The way we work seems to be changing
Contemporary trends show that there are more people than ever starting up small businesses or becoming self-employed and moving away from being employed by larger firms. The numbers of self-employed people has increased significantly since we moved into the 21st century, in fact the growth of self-employed people is becoming greater than the total number of people employed by the four large supermarkets combined. So why is this happening, given that self-employed people may be missing out on the national living wage, and are more likely to be less well paid than if they worked for a large organisation. Is it the good old British entrepreneurial spirit?
One key change which we have talked about for many years is that job security is a thing of the past. Gone are the days of “a job for life”. As well as feeling insecure, employees feel that work is more intense and more stressful, that they are working harder now than they did before and technological advancement seems to be driving this. So, moving into large organisations where you are just a number and not a friend, where you don’t have the same customer contact that you had before, coupled with stagnation in wages, where you are expected to work harder and accept the stress that comes with that, is encouraging people to move away from employment and start up on their own, where their work has meaning and they can see the contribution it makes.
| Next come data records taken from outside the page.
Calculated properties

With PBEsol, we obtain for Cu3Au-type AuAg3 a bulk modulus B of 133 GPa.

First-principles data

Compound; Theory; Enthalpy of mixing ΔH_mix with respect to pure Fm-3m zirconium and Fm-3m aluminum [meV atom⁻¹]
L12 ZrAl3; PET-MAD-S 1.6 (machine-learned potential); -520.9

When WNi6Zn (space group P4/mmm) is calculated with HSE06, the electronic density of states near the Fermi level (within about 0.2 eV) is 0.185 states/eV per atom. When BiCs2OF5 (space group No. 107) is calculated with r²SCAN (remark: without LO-TO splitting), the highest Γ-point phonon frequency is 685 cm^-1. When KCsBrI (space group No. 160) (+2% [0001] uniaxial strain) is calculated with PBEsol+D3, the volume per atom is 42.7 A^3/atom. We ran LDA on Nb2TaAsP2 (space group No. 44) (remark: doubtful: it includes the strain energy of another functional's geometry) and found that its formation energy from the elements is -0.93 eV/atom.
Calculated properties

AlGaNP [P3m1], neutral gallium monovacancy, 36-atom supercell | DFT-PBE (remark: doubtful: the moment doesn't fit the electron count, so bands are partly filled on this k-mesh) | theoretical gap between the highest occupied and lowest unoccupied levels: 0.000 eV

{"formula": "YPd₃Al₂", "sg": "P6₃/mmc, #194", "xc": "DFT-LDA", "density of states within about 0.4 eV of the Fermi energy [states/eV per atom]": 0.430}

First-principles data

HSE06@PBE predicts that spinel CdIn$_2$S$_4$ has a computed smallest direct gap of 2.351 eV. In experiments on it, the smallest direct gap is 2.62 eV (300 K, absorption).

Calculated properties

At the PET-MAD-S 1.6+D3(BJ) (machine-learned potential) level, WSeTe [P-6m2] shows an arithmetic mean of the Voigt and Reuss shear moduli of 25.16 GPa, a Hill-averaged Young's modulus of 62.01 GPa, an elastic tensor component C11 of 143.0 GPa, an elastic tensor component C12 of 30.61 GPa, an elastic tensor component C13 of 10.12 GPa and an elastic tensor component C33 of 37.04 GPa.
According to MACE-MPA-0 (machine-learned potential), Ge2SSe [Pmmn] has a softest optical mode frequency at q = 0 (negative if unstable) of -101.6 cm-1.
At the GLLB-SC level, monoclinic ordered Sn0.1Ge0.1Si0.8C [Pm, no. 6] shows an electron band mass of 0.34 mₑ.
According to rev-vdW-DF2, Pd2Se3S [P21] (+1% biaxial strain in the (001) plane) has a cell length a of 5.836 angstrom, a b-axis lattice constant of 5.933 angstrom, a length of lattice vector c of 7.195 angstrom, a density ρ of 6.422 g/cc, a mean nearest-neighbour distance of 2.365 angstrom and a minimum distance from Pd to its nearest neighbors of 2.393 angstrom.
According to HSE06@PBE, orthorhombic sodium stannate [Cmcm, no. 63] has a theoretical Eg^dir of 3.708 eV. In the lab, Na2SnO3 (C2/c) shows a band gap of 4.2 eV (powder, diffuse reflectance at room temperature).
At the PBEsol level, wurtzite CdTe [P63mc] (-2% biaxial strain in the (11-20) plane) shows a cell length a of 4.543 angstrom, a length of lattice vector c of 7.369 angstrom, a density ρ of 5.929 g/cc, a mean nearest-neighbour distance of 2.788 angstrom, a minimum distance from Te to its nearest neighbors of 2.788 angstrom and a distance from tellurium to the furthest atom in its first coordination sphere of 2.803 angstrom. As measured, unstrained CdTe (P63mc) has a = 4.57, c = 7.47 Å. As measured, unstrained CdTe (wurtzite, P63mc) has a density of 5.9 g/cm³ (300 K).
According to PBE, rhombohedral ordered MgS0.25Se0.25Te0.5 [R3m, no. 160] has a density ρ of 3.268 g/cc, a mean nearest-neighbour distance of 2.618 angstrom, a cell length a of 4.356 angstrom, a length of lattice vector c of 42.99 angstrom and a mean Mg-site bond distance (CN = 4) of 2.679 angstrom.
At the PET-OMAD-S (machine-learned potential) level, gallium-II [I-43d, no. 220] ((111)-plane biaxial strain: +1%, cell clamped out of plane) shows a strain energy per atom of -0.349 meV atom⁻¹ and an average in-plane stress (tensile positive) of 0.995 GPa.
According to LDA, antiperovskite Ca3OPb [Pm-3m, no. 221] has a V/N of 21 Å³ per atom. Experimentally, it has a volume of 22.77 Å³/atom (diffraction).
According to LDA, orthorhombic ordered ZnS0.2Se0.6Te0.2 [Imm2, no. 44] ((001)-plane biaxial strain: +1.6%, cell clamped out of plane) has a theoretical Eg^dir of 0.671 eV.
According to PBE, GeCSi6 [Pm] has a density of states within about 0.2 eV of the Fermi energy of 0.082 states/eV per atom.
At the r²SCAN+rVV10 level, monoclinic ordered W0.5Mo0.5O2 [Cm, no. 8] (at 3 GPa) shows a hole effective mass (harmonic mean over directions) of 0.444 mₑ.
At the rVV10 level, Cu2Mg Laves phase shows a heat of formation of -0.1 eV atom⁻¹. In the lab, Cu2Mg (Fd-3m) shows a formation enthalpy of -34.79 kJ/mol (powder, solution calorimetry in liquid aluminium).
According to PBEsol, monoclinic Co3FeMnPd3 [P2/m, no. 10] (under biaxial strain of +3% in the (010) plane) has a V/N of 13 Å³ per atom.
At the r²SCAN+rVV10 level, rhombohedral CPtSiSn [R3m, no. 160] (at 4 GPa) (remark: without LO-TO splitting) shows an ω_max(Γ) of 791 cm-1.
At the rigid-ion Morse (force field) level, orthorhombic ordered Sn0.5Si0.5O2 [Pmn21, no. 31] shows a V/N of 10 Å³ per atom.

## HfCl4 adsorbed on chlorinated α-Al2O3(0001), with 5.1 terminal Cl and 5.1 bridging OH per nm², coverage 0.73 × 10¹⁴ cm⁻², molecular state
RPBE-D3//r²SCAN+rVV10 results
remark: not checked against measurements
ΔE_ads (negative means binding): -0.07 eV

## gaseous ZnMeBr⁺, doublet, cation of: bromo(methyl)zinc
ωB97X-D3(BJ) results
ZPE: 0.917 eV
lowest harmonic vibrational wavenumber: 46 1/cm
largest harmonic wavenumber: 3222 1/cm

## hexafluoroacetylacetone (enol) adsorbed on Si(100)-(2×1), with one Cl on each dimer atom, coverage 0.85 per nm², intact
r²SCAN+rVV10 results
total Bader charge summed over the adsorbate atoms, net of nuclear charge: -0.01 e
ΔE_vac on adsorption: -0.07 eV

## gas-phase reaction PtO2 → PtO + O
ωB97M(2)//PBE0-D3(BJ) results
remark: not checked against measurements
298 K enthalpy of reaction: 508.3 kJ mol⁻¹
Lu2Se3 (01-12) surface (R-3c) by r2SCAN → E_ads(S) from r2SCAN 0.45 eV
Cu2SnSb2 (0001) surface (P63/mmc), slab: large by r2SCAN → E_ads(S) from r2SCAN 0.32 eV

First-principles data

Compound	Symmetry	Case	Functional	Remark	Result
tetragonal AgCd2GaO4	No. 121	conduction-band electrons	r2SCAN + SOC	The undoped crystal's own electrons and holes change the coefficient by 10 μV/K or more up to 10¹⁹ per cm³ at 300 K, up to 10¹⁹ at 600 K and up to 10²⁰ at 900 K, and the second set's often at heavier doping and lower temperature too. Those values hang on the overlap, and on giving electrons and holes the same relaxation time. r2SCAN can close a real gap. HSE06 gives these bands a gap of 1.07 eV	S (900 K, doping 1e+18 cm⁻³) -66 μV/K; S (900 K, doping 1e+19 cm⁻³) -67 μV/K; S (900 K, doping 1e+20 cm⁻³) -72 μV/K
tetragonal TiPt5Ga	No. 123	-	PBEsol + SOC	-	Drude plasma frequency in the a direction 4.1 eV; c-axis plasma frequency 2.4 eV
trigonal GaGeSe3	No. 162	evaluated at temperature T = 300 K	r2SCAN+rVV10	-	lattice thermal conductivity κL of an individual 100 nm crystallite along the a axis 2.2 W m⁻¹ K⁻¹; lattice thermal conductivity along the b axis within a single 100 nm grain 2.2 W m⁻¹ K⁻¹; κL ∥ c (within one 100 nm grain) 0.55 W m⁻¹ K⁻¹
ScGaO3	P63/mmc	electrons	r2SCAN + SOC	-	S (300 K, doping 1e+18 cm⁻³) -371 μV/K; S (300 K, doping 1e+19 cm⁻³) -183 μV/K; S (300 K, doping 1e+20 cm⁻³) -58 μV/K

Crystal & Space group & Case & observed & Theory & Result \\
\hline
ordered Si0.5Ge0.5 & Pmm2, #25 & +2.4% biaxial strain in (001), no Poisson relaxation & - & GFN1-xTB (tight binding) & lowest optical phonon at the zone centre (negative if imaginary) 80.79 cm⁻¹ \\
Cu3AsS4 & Pmn21 & +0.5% biaxial strain in the (001) plane & unstrained Cu3AsS4 (Pmn21): smallest direct gap = 1.44 eV (optical and photocurrent spectra) & DFT-HSE06 & calculated smallest direct gap 0.656 eV \\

There is an increasing desire to have the freedom to make your own decisions and to choose when and where you work, enabling you to better balance your work and family life. The ability to make the decisions about who you will work with, building your team around your personality and your business goals and yes, whilst starting your own business is never without risk, you get to see the financial results of your hard work. Most self-employed people are passionate about what they do and enjoy the variation in work that larger companies often find so difficult to provide.
Undeniably, the working landscape has changed dramatically in the last few decades. As the percentage of self-employment in the UK continues to grow, could this be the beginning of national entrepreneurial success?